2 minute read

Delete duplicates from sorted array and shift - Elements of Programming Interviews (EPI)

Problem:

Write a function to delete duplicates from a sorted array and shift them such that all non duplicates come first in the array and the remaining deleted entries replaced with None come afterwards. Return the number of unique entries. Example if input is [1,1,1,2,2,3] then the shifted array looks like [1,2,3,None,None,None] and the total unique entries is 3.

Solution:

The brute force solution would be to have a separate array. Iterate over our input Array and store unique values into the separate array. Then overwrite all entries in the beggining of our array and replace all entries after that with None. A better solution would be to do it inplace by considering the fact that we have a sorted array so all duplicate entries will come together. We start off with a unique entry as current_idx and then we compare it with entries ahead of it, setting all duplicates to None, until we find a unique entry, in which case we swap that with current_idx + 1 and also remember which entry we swapped with. We can keep moving further this way until we have exhausted swappable entries.

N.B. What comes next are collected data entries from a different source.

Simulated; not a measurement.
{"formula": "Zr6TiAs2", "space_group": "P-62m", "property": "Bader charges", "method": {"name": "r²SCAN, with Bader's analysis of the density", "program": "our DFT code", "known_error": "In our tests on over 100 crystals, our DFT code's and VASP's mean charges of an element differed by 0.01 e in the median, and by about 0.3 e at most, in perchlorates, where our DFT code's match a calculation with all the electrons."}, "notes": ["Sites are numbered by element in the order of the structure's list, and are given only where an element's atoms differ by 0.05 e or more.", "A Bader charge is not an oxidation state: in a salt it's usually smaller, and in an alloy it also counts how the atoms share the space.", "Our own script averages the atoms' charges, and gives any maximum of the density on a bond between two like atoms of a non-metal or metalloid to those atoms.", "Electrons between the atoms, as in an electride, count as an atom's unless the density has a maximum there."], "values": {"mean_charges_e": {"Zr": 0.8, "Ti": -1.03, "As": -1.88}, "charges_of_unlike_sites_e": {"Zr1": 0.98, "Zr2": 0.62}, "mean_basin_volumes_Å3": {"Zr": 18.5, "Ti": 20.8, "As": 26.3}, "electrons_outside_the_atoms_per_formula_unit": 0.02}, "structure": {"cell": {"a": 7.425, "c": 3.864}, "sites": [["Zr", "3f", 0.4154, 0, 0], ["Zr", "3g", 0.7477, 0, 0.5], ["Ti", "1a", 0, 0, 0], ["As", "2d", "1/3", "2/3", 0.5]], "relaxed_in": "r²SCAN", "starting_structure": "a calculated one from the Open Quantum Materials Database"}, "ground_state": {"method": "r²SCAN", "program": "our DFT code", "energy_above_hull_meV_per_atom": 99, "magnetic_order": "none"}, "notes_on_the_results": {"notes": ["The density has maxima away from the nuclei, whose 0.02 electrons per formula unit belong to no atom."]}, "run_times": {"this_property": ["Our DFT code, r²SCAN single point with Bader charges (9 atoms, 637 k-points): 79 s on 4 vCPUs (Intel Xeon)."]}}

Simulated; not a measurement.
{"formula": "GdAlO3", "space_group": "Imma", "property": "lattice thermal conductivity", "of": {"temperature_K": 300}, "method": {"name": "harmonic phonons by finite displacements in r²SCAN", "program": "Our DFT code for the forces and phonopy 4.13 for the interpolation, with our own scripts for the force constants and sums", "known_error": "In our tests of r²SCAN, 11 of 136 crystals with a measured structure had an imaginary mode, and in 7 crystals whose lowest mode was at 20i to 73i cm⁻¹, VASP's lay within 9 cm⁻¹ of it."}, "notes": ["Wavevectors q are in the reciprocal axes of the conventional cell. After ≡ comes the shortest equivalent one.", "The remaining notes are on the crystal's structure and ground state.", "The gap in r²SCAN is typically 20 to 30% too narrow, by our tests.", "r²SCAN can choose the wrong magnetic order, or give one to a crystal that really has none."], "caution": "Some of these results are doubtful; see the notes after them.", "structure": {"cell": {"a": 5.238, "b": 7.44, "c": 5.287}, "sites": [["Gd", "4e", 0, 0.25, 0.4908], ["Al", "4a", 0, 0, 0], ["O", "4e", 0, 0.25, 0.9221], ["O", "8g", 0.25, 0.0424, 0.25]], "relaxed_in": "r²SCAN", "starting_structure": "a guess, made by putting other elements into another crystal's structure, and relaxing or resizing it with learned potentials"}, "values": {"conductivity_W_per_m_K": null}, "ground_state": {"method": "r²SCAN", "program": "our DFT code", "energy_above_hull_meV_per_atom": 10, "magnetic_order": "antiferromagnetic"}, "notes_on_the_results": {"notes": ["No conductivity was calculated, since the Boltzmann equation needs every phonon to be real.", "There are imaginary modes at 1 of the 5 wavevectors that were calculated. The lowest calculated mode is 84i cm⁻¹ at the zone-boundary point q = (0, 0, 1) ≡ (0, 1, 0). It has 56% of its kinetic energy on Gd and 44% on O. O moves furthest. So the crystal would distort at 0 K, unless zero-point motion prevents it. Heat can make such a structure stable, which harmonic phonons can't show.", "The remaining notes are on the crystal's structure and ground state.", "The crystal lies 10 meV per atom above another structure of this formula, a measured one (COD 2014561) in space group Pnma."]}, "run_times": {"this_property": ["Our DFT code, r²SCAN single point, 13 runs (10 atoms, 128 k-points, spin-polarised): 23 to 37 s each on 4 vCPUs (AMD EPYC), summing to 6.6 min.", "Our DFT code, r²SCAN single point, 33 runs (20 atoms, 64 k-points, spin-polarised): 15 to 21 s each on 16 vCPUs, summing to 9.5 min.", "Our DFT code, PBEsol single point, 2 runs (10 atoms, spin-polarised): 11 s (108 k-points) and 16 s (7×7×7 k-mesh) on 4 vCPUs (AMD EPYC).", "Our DFT code, PBEsol relaxation (10 atoms, 108 k-points, spin-polarised, 5 steps): 14 s on 4 vCPUs (AMD EPYC).", "Our DFT code, PBEsol single point with band energies, 2 runs (10 atoms, 7×7×7 k-mesh, spin-polarised): 18 s (bands at 27 k-points) and 25 s (bands at 96 k-points) on 4 vCPUs (AMD EPYC).", "Our DFT code, PBEsol DFPT permittivity and Born charges with their ground state (10 atoms, 108 k-points, further k-points of its own for the field's response, spin-polarised): 21 s on 16 vCPUs (AMD EPYC).", "phonopy, phonon spectrum and thermal properties from given force constants (10 atoms): 3 s on 4 vCPUs (Intel Xeon).", "phonopy, phonon density of states from given force constants (10 atoms): 2 s on 4 vCPUs (Intel Xeon).", "Together these used 3.2 vCPU-hours."]}}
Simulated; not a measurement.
{"formula": "CsRhUSe3", "space_group": "Cmcm", "property": "Bader charges", "method": {"name": "r²SCAN+rVV10, with Bader's analysis of the density", "program": "our DFT code", "known_error": "In our tests on over 100 crystals, our DFT code's and VASP's mean charges of an element differed by 0.01 e in the median, and by about 0.3 e at most, in perchlorates, where our DFT code's match a calculation with all the electrons."}, "notes": ["Sites are numbered by element in the order of the structure's list, and are given only where an element's atoms differ by 0.05 e or more.", "A Bader charge is not an oxidation state: in a salt it's usually smaller, and in an alloy it also counts how the atoms share the space.", "Our own script averages the atoms' charges, and gives any maximum of the density on a bond between two like atoms of a non-metal or metalloid to those atoms.", "Electrons between the atoms, as in an electride, count as an atom's unless the density has a maximum there.", "The values leave out spin–orbit coupling.", "The remaining notes are on the crystal's structure and ground state.", "A partly filled 5f shell has several states in r²SCAN, and a calculation can end in one that is up to 0.1 eV per atom above the lowest, with another gap and another ranking of the magnetic orders.", "The ground state's moments on uranium are the spins alone, without the orbital moments that spin–orbit coupling brings. The real moments on uranium, and their order, may be quite different, or they may vanish.", "r²SCAN puts the filled 5f levels of uranium too high and the empty ones too low, which can close a gap.", "r²SCAN+rVV10 can give a metal moments that are too large, or that the real one lacks, and can choose the wrong order."], "caution": "The crystal's structure or ground state is in some doubt; see the notes after the results.", "values": {"mean_charges_e": {"Cs": 0.79, "Rh": -0.13, "U": 1.84, "Se": -0.83}, "charges_of_unlike_sites_e": {"Se1": -0.66, "Se2": -0.92}, "mean_basin_volumes_Å3": {"Cs": 35.0, "Rh": 19.7, "U": 19.3, "Se": 30.2}}, "structure": {"cell": {"a": 3.834, "b": 16.452, "c": 10.446}, "sites": [["Cs", "4c", 0, 0.2563, 0.25], ["Rh", "4c", 0, 0.53, 0.25], ["U", "4a", 0, 0, 0], ["Se", "4c", 0, 0.9384, 0.25], ["Se", "8f", 0, 0.3784, 0.5551]], "relaxed_in": "r²SCAN+rVV10", "starting_structure": "a calculated one from the Alexandria database"}, "ground_state": {"method": "r²SCAN+rVV10", "program": "our DFT code", "energy_above_hull_meV_per_atom": 29, "magnetic_order": "antiferromagnetic", "kind_of_order_is_decided_in_this_method": false}, "notes_on_the_results": {"notes": ["The remaining notes are on the crystal's structure and ground state.", "The magnetic order is undecided, since the lowest states are too close to rank with confidence."]}, "run_times": {"this_property": ["Our DFT code, r²SCAN+rVV10 single point with Bader charges (24 atoms, 160 k-points, spin-polarised): 7.3 min on 16 vCPUs (Intel Xeon)."]}}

An example makes it clearer:

  • Consider input `A = [1,1,1,2,2,3] we start off with: \(current_idx = 0 \\ swap = 1\)
  • A[current_idx] = A[0] = 1
  • We compare forward indices A[swap] == A[current_idx] -> A[1]==A[0] -> 1 == 1 -> True.
  • Since they are equal we set A[swap] = A[1] = None and we continue iterating with swap += 1
  • A[swap] == A[current_idx] -> A[2] == A[0] -> 1 == 1 -> True.
  • A[swap] = A[2] = None , swap += 1.
  • A[swap] == A[current_idx] -> A[3] == A[0] -> 2 == 1 -> False.
  • Since we found another unique entry we swap:
  • A[current_idx+1], A[swap] = A[swap], A[current_idx+1]
  • Our array looks like : [1,2,None,None,2,3]
  • Now we increment the swap and current index which we are testing:
  • current_idx += 1, swap += 1
  • A[swap] == A[current_idx -> A[4] == A[1] -> 2 == 2 -> True.
  • A[swap] = A[4] = None. swap += 1.
  • A[swap] == A[current_idx] -> A[5] == A[1] -> 3 == 1 -> False.
  • Another unique.. swapping:
  • A[current+1], A[swap] = A[swap], A[current_idx+1]
  • current_idx += 1, swap += 1
  • Our array looks like : [1,2,3,None,None,None]
  • We notice that swap is now at the end of the array so we stop iterating.
  • The total number of unique entries will be the number of indexes we have tested which will simply be 1 more than the current index :
  • total = current_idx + 1 In code:
def delete_duplicates(A: List[int]) -> int:
    """Function to remove duplicates from an array"""
    current_idx, swap = 0, 1
    while swap < len(A):
        if A[current_idx] == A[swap]:
            A[swap] = None
            swap += 1
        else:
            A[current_idx + 1], A[swap] = A[swap], A[current_idx + 1]
            swap += 1
            current_idx += 1
    return current_idx + 1